If you approach court beyond a point, one is guilty of laches. Interestingly, the court gave its judgement on this writ petition in October, 2000 when the petition was filed in April, 1994. There is a proverb saying, ‘justice delayed means justice denied’. If that is to be believed, one gets only judgements in Indian Courts not necessarily the justice. In this case, one can imagine how difficult it would have been for the NBA to collect the information to substantiate its argument regarding the project in our country which has to carry the burden of British legacy of data secrecy.

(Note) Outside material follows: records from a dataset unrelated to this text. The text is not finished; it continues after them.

Te 13.691 7.626 -10.692
Te 4.603 10.613 -10.656
Te 16.749 10.64 -10.653
Te 7.667 13.672 -10.657
Te 13.719 13.7 -10.654
Te 10.702 16.715 -10.652
Te 7.64 7.588 -10.637
Te 10.697 10.652 -10.638
Zn 6.108 3.064 -9.148
Zn 3.093 6.089 -9.115
Zn 9.165 6.09 -9.119
Zn 6.149 9.132 -9.114
Zn 12.184 9.115 -9.123
Zn 9.167 12.155 -9.113
Te 7.633 4.551 -7.614
Te 4.616 7.6 -7.622
Te 10.673 7.594 -7.614
Te 7.654 10.635 -7.612
Te 13.73 10.63 -7.638
Te 10.705 13.659 -7.622
Zn 0.085 6.003 -6.056
Zn 6.132 6.104 -6.094
Zn 12.187 6.105 -6.107
Zn 9.162 9.121 -6.097
Zn 15.153 9.113 -6.083
Zn 6.15 12.148 -6.099
Zn 12.196 12.131 -6.099
Zn 9.18 3.178 -6.049
Zn 3.167 9.097 -6.045
Te 4.569 4.575 -4.622
Te 7.646 7.597 -4.581
Te 10.675 10.625 -4.584
Zn 3.068 0.022 -3.07
Zn 3.072 6.09 -3.07
Zn 9.151 6.117 -3.054
Zn 6.141 9.116 -3.069
Zn 9.161 12.138 -3.07
Zn 5.993 3.181 -2.984
Zn 0.083 0.038 -0.092
Zn 3.166 3.194 -0.15
Zn 6.008 6.032 -0.14

A periodic cell (CoTe27Zn27, charge +1, atomic moments summing to 2 μB), relaxed in r2SCAN+rVV10:
55
Lattice="9.1221 0 -9.1221 0 9.1221 -9.1221 9.1221 9.1221 0" pbc="T T T"
Te 10.63 10.609 -16.724
Te 13.683 13.682 -16.709
Te 16.716 16.702 -16.716
Zn 9.096 12.148 -15.19
Zn 15.296 12.252 -15.126
Te 10.63 7.57 -13.657
Te 7.584 10.608 -13.681
Te 13.677 10.621 -13.707
Te 10.619 13.654 -13.69
Te 13.678 16.707 -13.676
Te 16.763 13.707 -13.622
Zn 9.109 9.124 -12.151
Zn 12.135 12.164 -12.172
Zn 9.112 15.182 -12.169
Zn 6.054 6.091 -12.134
Te 16.707 10.619 -10.65
Te 7.591 13.662 -10.654
Te 10.633 4.554 -10.628
Te 7.601 7.58 -10.627
Te 13.675 7.59 -10.64
Te 4.54 10.62 -10.633
Te 10.637 10.621 -10.644
Te 13.676 13.647 -10.649
Te 10.623 16.688 -10.645
Zn 9.123 12.173 -9.15
Zn 12.133 3.054 -9.121
Zn 9.11 6.069 -9.088
Zn 6.077 9.08 -9.136
Zn 12.158 9.117 -9.121
Zn 15.186 12.134 -9.122
Zn 12.133 15.165 -9.145
Te 7.584 4.521 -7.608
Te 4.545 7.558 -7.6
Te 10.638 7.59 -7.604
Te 7.596 10.626 -7.597
Te 13.67 10.616 -7.6
Te 10.629 13.654 -7.596
Co 4.703 10.796 -7.467
Zn 6.08 6.034 -6.068
Zn 0.009 6.084 -6.091
Zn 2.996 9.058 -6.064
Zn 9.114 9.079 -6.051
Zn 15.188 9.109 -6.086
Zn 12.152 12.138 -6.085
Zn 12.124 6.089 -6.045
Te 4.539 4.525 -4.559
Te 7.587 7.557 -4.566
Te 10.627 10.62 -4.559
Zn 0.016 3.01 -3.011
Zn 6.082 3.035 -3.046
Zn 3.054 6.063 -3.026
Zn 6.092 9.085 -3.05
Zn 12.125 9.087 -3.044
Zn 6.101 6.085 -0.027
Zn 9.097 9.087 -0.024

A periodic cell (CoTe27Zn27, atomic moments summing to 1.1 μB), relaxed in r2SCAN+rVV10:
55
Lattice="9.1221 0 -9.1221 0 9.1221 -9.1221 9.1221 9.1221 0" pbc="T T T"
Te 10.63 10.637 -16.727
Te 13.659 13.673 -16.731
Te 16.701 16.718 -16.711
Zn 12.142 9.141 -15.191
Zn 9.12 12.149 -15.199
Zn 15.196 12.179 -15.203
Zn 18.229 15.207 -15.194
Te 10.621 7.613 -13.686
Te 7.594 10.633 -13.687
Te 13.672 10.646 -13.682
Te 10.625 13.68 -13.684
Te 16.72 13.676 -13.666
Te 13.646 16.744 -13.66
Zn 9.127 3.05 -12.157
Zn 12.17 6.136 -12.173
Zn 9.102 9.125 -12.152
Zn 12.148 12.171 -12.165
Zn 15.18 15.209 -12.165
Zn 15.186 9.142 -12.15
Zn 9.119 15.203 -12.149
Te 10.641 4.65 -10.646
Te 7.581 7.587 -10.639
Te 13.679 7.616 -10.628
Te 10.627 10.637 -10.643
Te 16.716 10.639 -10.64
Te 4.633 10.667 -10.637
Te 7.599 13.688 -10.629
Te 13.662 13.68 -10.642
Te 10.622 16.718 -10.633
Zn 12.145 3.054 -9.132
Zn 9.045 6.077 -9.062
Zn 15.188 6.083 -9.113
Zn 6.071 9.075 -9.071
Zn 12.134 9.124 -9.118
Zn 18.224 9.122 -9.111
Zn 15.178 12.15 -9.139
Zn 9.108 12.154 -9.119
Zn 12.134 15.198 -9.126
Te 7.559 4.525 -7.581
Te 4.521 7.583 -7.585
Te 10.622 7.584 -7.6
Te 7.584 10.632 -7.596
Te 13.669 10.632 -7.613
Te 10.616 13.685 -7.607
Zn 6.054 6.078 -6.07
Zn 12.157 6.089 -6.071
Zn 9.065 9.073 -6.082
Zn 15.178 9.129 -6.073
Zn 12.169 12.187 -6.118
Te 4.532 4.556 -4.553
Te 10.627 10.659 -4.647
Te 7.569 7.582 -4.538
Zn 6.109 3.071 -3.061
Zn 3.015 0.029 -3.014
Co 2.27 2.294 -2.288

That is not easy even for the government as is evident in the Ministry of Environment and Forests’ note to PM dated December 19, 1986 “Taking note of the fact that the project formulation has been in progress for more than three decades and the active interaction of the Project authorities with the Department of Environment has been going on for almost three years, the absence and inadequacy of data on important environmental aspects still persists.”

Information is the key
It could have been a possibility had these surveys were done properly, the information might have further strengthened the case of the Project Authorities or it might have given the credentials to the argument forwarded by the NBA. Both parties apparently fought the case with the “claimed truths’ or ‘half truths’. As far as the Supreme Court is concerned, it was convinced with the development model proposed by the Government. The chapter on SSP may be considered as closed after this verdict and everyone must respect the verdict. However, the issues related to data accessibility and quality, right to information, people’s participation in decision making, information sharing by the government with its people and even the relevance of the big dams can still be discussed and debated.